You light the shamash (attendant or helper) candle first, recite the appropriate blessings (for your convenience, all the menorahs in our store come with a songs and blessings pamphlet in both Hebrew and English) and then use the shamash to light the remaining candles, starting with the leftmost, before placing it in its candleholder.
When do we light?
Traditionally, a Hanukkah menorah should be lit after nightfall and should last for at least a half hour. The exception is shabbat, when traditional observance dictates that candles are lit before sundown – so if you’re using wax candles, they should be tall enough to last about 1 1/2 hours and stay lit well after nightfall.
The idea is for the lights to be visible at night while there are people in the street to see them – so we can publicize the miracle! – and the candles should burn for at least a half hour after nightfall.
Do I have to light it every night? What if I skip one night?
The ritual is to light Hanukkah candles every night, increasing the number of candles each night.
But don’t worry if you end up skipping one – you can still get back into it the following night!
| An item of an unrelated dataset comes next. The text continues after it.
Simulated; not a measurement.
{"formula": "AuRuF6", "space_group": "R-3", "property": "refractive index and optical absorption", "method": {"name": "r²SCAN by independent particles, moved to HSE06's gap, without excitons, local fields, phonons or spin–orbit coupling", "program": "dft", "known_error": "We have no test on magnets, and in our tests on 54 other crystals with direct gaps over 1.2 eV, it missed the refractive index measured below the gap by 3% on average."}, "notes": ["Spin–orbit coupling, which is left out, may change the gap and this spectrum.", "The onsets share the error of HSE06's gap. In our one test on a magnet of a 4d or 5d metal HSE06's gap was about 2 eV wider than the measured one, and in 44 magnetic insulators of 3d metals it missed by 0.7 eV on average.", "Coordinates of k are in the reciprocal axes of the conventional cell.", "The remaining notes are on the crystal's structure and ground state.", "The ground state's two gaps alone don't show whether spin–orbit coupling has inverted the bands.", "With spin–orbit coupling a gap in r²SCAN is usually too narrow, unless the bands are inverted, so it needn't be nearer the real one than the gap without.", "The magnetic orders were compared without spin–orbit coupling, which is strong on Ru, and can change which is lowest.", "r²SCAN can choose the wrong magnetic order, or give one to a crystal that really has none."], "caution": "Some of these results are doubtful; see the notes after them.", "values": {"refractive_index_at_long_wavelengths": 3.01, "electronic_permittivity": 9.03, "refractive_index_at_589_nm": 0.91, "refractive_index_at_589_nm_by_polarisation": {"across c": 1.08, "along c": 0.44}, "birefringence_at_long_wavelengths": 0.303, "birefringence_at_589_nm": 0.632, "abbe_number": null, "onset_of_direct_absorption_at_1_per_μm_eV": 1.04, "onset_above_band_gap_eV": 0.09, "onset_of_direct_absorption_at_10_per_μm_eV": 1.09, "direct_absorption_at_589_nm_per_μm": 0.95, "efficiency_of_an_ideal_solar_cell_0.5_μm_thick_by_direct_absorption_percent": 26.1}, "structure": {"cell": {"a": 5.177, "c": 15.003}, "sites": [["Au", "3a", 0, 0, 0], ["Ru", "3b", 0, 0, 0.5], ["F", "18f", 0.0241, 0.3075, 0.4265]], "relaxed_in": "r²SCAN", "starting_structure": "a calculated one from the Alexandria database"}, "ground_state": {"method": "r²SCAN", "program": "dft", "energy_above_hull_meV_per_atom": 46, "magnetic_order": "ferromagnetic", "kind_of_order_is_decided_in_this_method": false}, "notes_on_the_results": {"notes": ["Every transition is moved up by 0.60 eV, which makes the least direct gap 1.04 eV, as in HSE06. The band gap in HSE06 is 0.95 eV, and without phonons nothing is absorbed between the two.", "The transition across r²SCAN's least direct gap, at the zone-boundary point k = (0.5, 0, 0.5), is weak: its Kane energy 2|p|²/m is 0.24 eV, as a mean over polarisations (0.33 across c and 0.05 along c). No transition at that point up to 3.0 eV higher has a mean Kane energy of 1 eV. But absorption is strong just above that gap, so the transition across the least direct gap doesn't describe the edge.", "The polarisations' onsets lie close together: their spread, from where one reaches 1 per μm to where all do, is 0.02 eV.", "Up to 8 eV, the mean ε₂, smoothed, has peaks of 24 at 1.2 eV, 2.4 at 2.6 eV, 3.5 at 3.8 eV and 3.7 at 5.1 eV.", "Light of 589 nm lies above the direct gap, so the index there is the real part of a complex one, which we haven't tested and which can change fast with the wavelength. The mean index rises by 1.7488 from 656 to 486 nm, for an Abbe number of -0.0, which doesn't count, since the crystal absorbs at or near those wavelengths.", "Sunlight (AM1.5G) offers 50.8 mA/cm² above the band gap of 0.95 eV, of which a film 500 nm thick on a mirror, with no reflection at its front, absorbs 42.9 by direct transitions. With only the radiative loss of a perfect absorber with that gap, a film's efficiency would be 26.1%. That is as uncertain as the absorption near the edge.", "The shift exceeds the gap that it corrects, so the strength of the absorption near the edge is uncertain. Where that absorption is strong, the index is uncertain too, even at long wavelengths. In a magnet one shift for all transitions is crude, and those within an ion's own shell, which colour many such crystals, are missing. If p, d or f levels of Au form a band edge, spin–orbit coupling mixes them, which can brighten a weak or forbidden transition, though not one that parity forbids.", "The remaining notes are on the crystal's structure and ground state.", "The magnetic order is undecided, since the lowest states are too close to rank with confidence.", "The gap depends on the order: in r²SCAN and on the same k-points, another state, with opposed spins and no net moment, has a gap that is 0.19 eV wider.", "Without a U, the gap in r²SCAN of a compound with moments on an open d shell can be several times too narrow."]}, "run_times": {"this_property": ["HSE06 single point with band energies (8 atoms, 4×4×4 k-mesh, bands at 2 k-points, spin-polarised): 25 s on 16 vCPUs (AMD EPYC).", "PBEsol+U single point, 6 runs (8 atoms, 25 k-points, spin-polarised): 5 to 10 s each on 4 vCPUs (AMD EPYC), summing to 42 s.", "PBEsol+U search for the lowest filling of the orbitals (8 atoms, 25 k-points, spin-polarised, light settings): 37 s on 4 vCPUs (AMD EPYC).", "HSE06 single point with band energies (8 atoms, 4×4×4 k-mesh, bands at 2 k-points, spin-polarised): 35 s on 16 vCPUs (AMD EPYC).", "r²SCAN single point with independent-particle optics, 2 runs (8 atoms, 8×8×8 k-mesh, spin-polarised): 17 s (1 k-point for the optics, 15 empty bands) and 2.4 min (31 empty bands) on 16 vCPUs (AMD EPYC).", "Together these used 64 vCPU-minutes."]}}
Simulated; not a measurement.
{"formula": "K2WO2F4", "space_group": "C2/m", "property": "effective masses", "method": {"name": "r²SCAN without spin–orbit coupling or phonons, as the bare bands' conductivity masses, averaged over each edge's carriers at 300 K", "program": "The DFT code and BoltzTraP2 26.3.1"}, "notes": ["A carrier's mass is the harmonic mean over directions.", "The distance to the next band is the least at one k-point, among the states within 0.1 eV of the edge.", "Values are capped at 50 mₑ. A heavier mass is only rough, and the interpolation's noise can make it far too light.", "Coordinates of k are in the reciprocal axes of the conventional cell.", "The remaining notes are on the crystal's structure and ground state.", "The gap in r²SCAN is typically 20 to 30% too narrow, by our tests."], "caution": "Some of these results are doubtful; see the notes after them.", "structure": {"cell": {"a": 10.247, "b": 5.672, "c": 4.674, "beta": 91.28}, "sites": [["K", "4i", 0.3224, 0, 0.6904], ["W", "2a", 0, 0, 0], ["O", "4i", 0.1515, 0, 0.2072], ["F", "8j", 0.07, 0.2439, 0.7629]], "relaxed_in": "r²SCAN", "starting_structure": "a calculated one, made by putting other elements into a structure from the Materials Project or the Crystallography Open Database and relaxing it with the learned potential PET-OMat"}, "values": {"electron_mass_mₑ": 12, "electron_masses_by_direction_mₑ": {"along b": 4.1, "at 14° from c": "over 50", "at 14° from the normal to the bc plane": "over 50"}, "electron_density_of_states_mass_mₑ": 21, "effective_density_of_conduction_states_at_300_K_per_cm3": 2.3e+21, "conduction_bottom_at": "Γ", "distance_to_the_next_conduction_band_eV": 1.52, "hole_mass_mₑ": 22, "hole_masses_by_direction_mₑ": {"along a": 10, "along b": 36, "normal to the ab plane": "over 50"}, "hole_density_of_states_mass_mₑ": 23, "effective_density_of_valence_states_at_300_K_per_cm3": 2.7e+21, "valence_top_at": "zone-boundary point k = (0, 0, 0.5)", "distance_to_the_next_valence_band_eV": 0.33}, "ground_state": {"method": "r²SCAN", "program": "dft", "energy_above_hull_meV_per_atom": 119, "magnetic_order": "none"}, "notes_on_the_results": {"notes": ["Electrons, whose edge lies at Γ: 4.09 mₑ along b, 320 at 14° from c and 1100 at 14° from the normal to the bc plane, with a harmonic mean of 12.1. Their density-of-states mass, with all bands and valleys, is 20.6 mₑ. At the edge's own wavevector, the next band lies 1.65 eV higher. Among the states within 0.1 eV of the edge, that vertical distance falls to about 1.52 eV.", "The valence band comes within 0.02 eV of its top at Γ too.", "Holes, whose edge lies at the zone-boundary point k = (0, 0, 0.5): 10.1 mₑ along a, 36.3 along b and 98 normal to the ab plane, with a harmonic mean of 22.0. Their band comes within 0.02 eV of that edge at Γ, where the gap counts as direct. Their density-of-states mass, with all bands and valleys, is 22.7 mₑ. At the edge's own wavevector, the next band lies 0.37 eV lower. Among the states within 0.1 eV of the edge, that vertical distance falls to about 0.33 eV.", "The remaining notes are on the crystal's structure and ground state.", "The crystal lies 119 meV per atom above another structure of this formula, one built by analogy with a form of Na₂WO₂F₄, in space group Pbcn."], "on_the_method": {"known_error": "We have no test on bands as narrow as its electrons' and holes', whose masses depend strongly on the functional, and whose real carriers often hop as small polarons."}}, "run_times": {"this_property": ["r²SCAN single point with band energies (9 atoms, 72 k-points, bands at 114 k-points): 10 s on 4 vCPUs (Intel Xeon).", "r²SCAN single point with band energies, 3 runs (9 atoms, 72 k-points): from 6 s to 12 s (both of those: bands at 320 k-points) on 16 vCPUs (Intel Xeon), summing to 25 s.", "BoltzTraP2, band interpolation and Boltzmann transport (9 atoms, 4 bands, 367 irreducible k-points): 5 s on 4 vCPUs (AMD EPYC).", "Together these used 7.7 vCPU-minutes."]}}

Just make sure you are adding the appropriate number of candles (if you skip night four for example, you still light five the following night).
Where should I put my Hanukkah menorah?
Since the traditional purpose of lighting a menorah is to publicize the miracle of Hanukkah, it’s customary to put one’s Hanukkah menorah on a windowsill where other people outside your home will see it. Another option is to place it near a doorway or on a table in another central, frequently trafficked area of the house. In Israel, some people place a menorah outside near their front door or gate, enclosed in a special glass box to protect the flames.
Can I light more than one menorah? Does each person light their own?
You should have at least one Hanukkah menorah for your home in order to fulfill the commandments of Hanukkah, but there’s nothing against lighting more than one. Some families light just one for the entire household, while others have a custom in which every member of the family lights their own menorah for a personal and individualized connection to the miracle of the Festival of Lights. And many children enjoy lighting their very own!
- See our fun and festive children’s menorahs made especially for your young loved ones
Each person can say their own blessing over their own Hanukkah menorah, but if you are lighting more than one for yourself, just say the blessings over the first one.
What do you do after lighting the menorah on Hanukkah?
Some people sing traditional Hanukkah songs like Maoz Tzur (included in our Hanukkah blessing pamphlet with every menorah purchase!), play games like dreidel with their families, exchange gifts or give sweet treats like gelt chocolate coins, or eat foods fried in oil as another reminder of the miracle of the oil in the Temple.
Whatever your traditions, you should enjoy your Hanukkah lights and the beauty of your menorah!
- See our post about Hanukkah traditions and their origins
- …and our Hanukkah essentials buying guide for everything you’ll need
- Read about foods traditionally eaten on Hanukkah
- Check out our guide to games to play with the whole family after lighting your Hanukkah menorah
How do I choose the right Hanukkah menorah or menorahs for me?
Since menorahs can be made from many different materials, and because it’s such an individual, personal ritual that’s done at home, many options and styles exist, for all budgets and preferences. You should choose one you like, that will bring you joy to the holiday and help you relish the Hanukkah lights.
It’s considered important to beautify the holiday and the mitzvah (commandment) of kindling the Hanukkah lights, and therefore many families will try to purchase the most beautiful one they can afford, and it can become a timeless piece of Judaica passed on from generation to generation. On the other hand, it doesn’t have to be made out of precious metals, and simple, affordable menorahs are also plentiful and perfectly fine.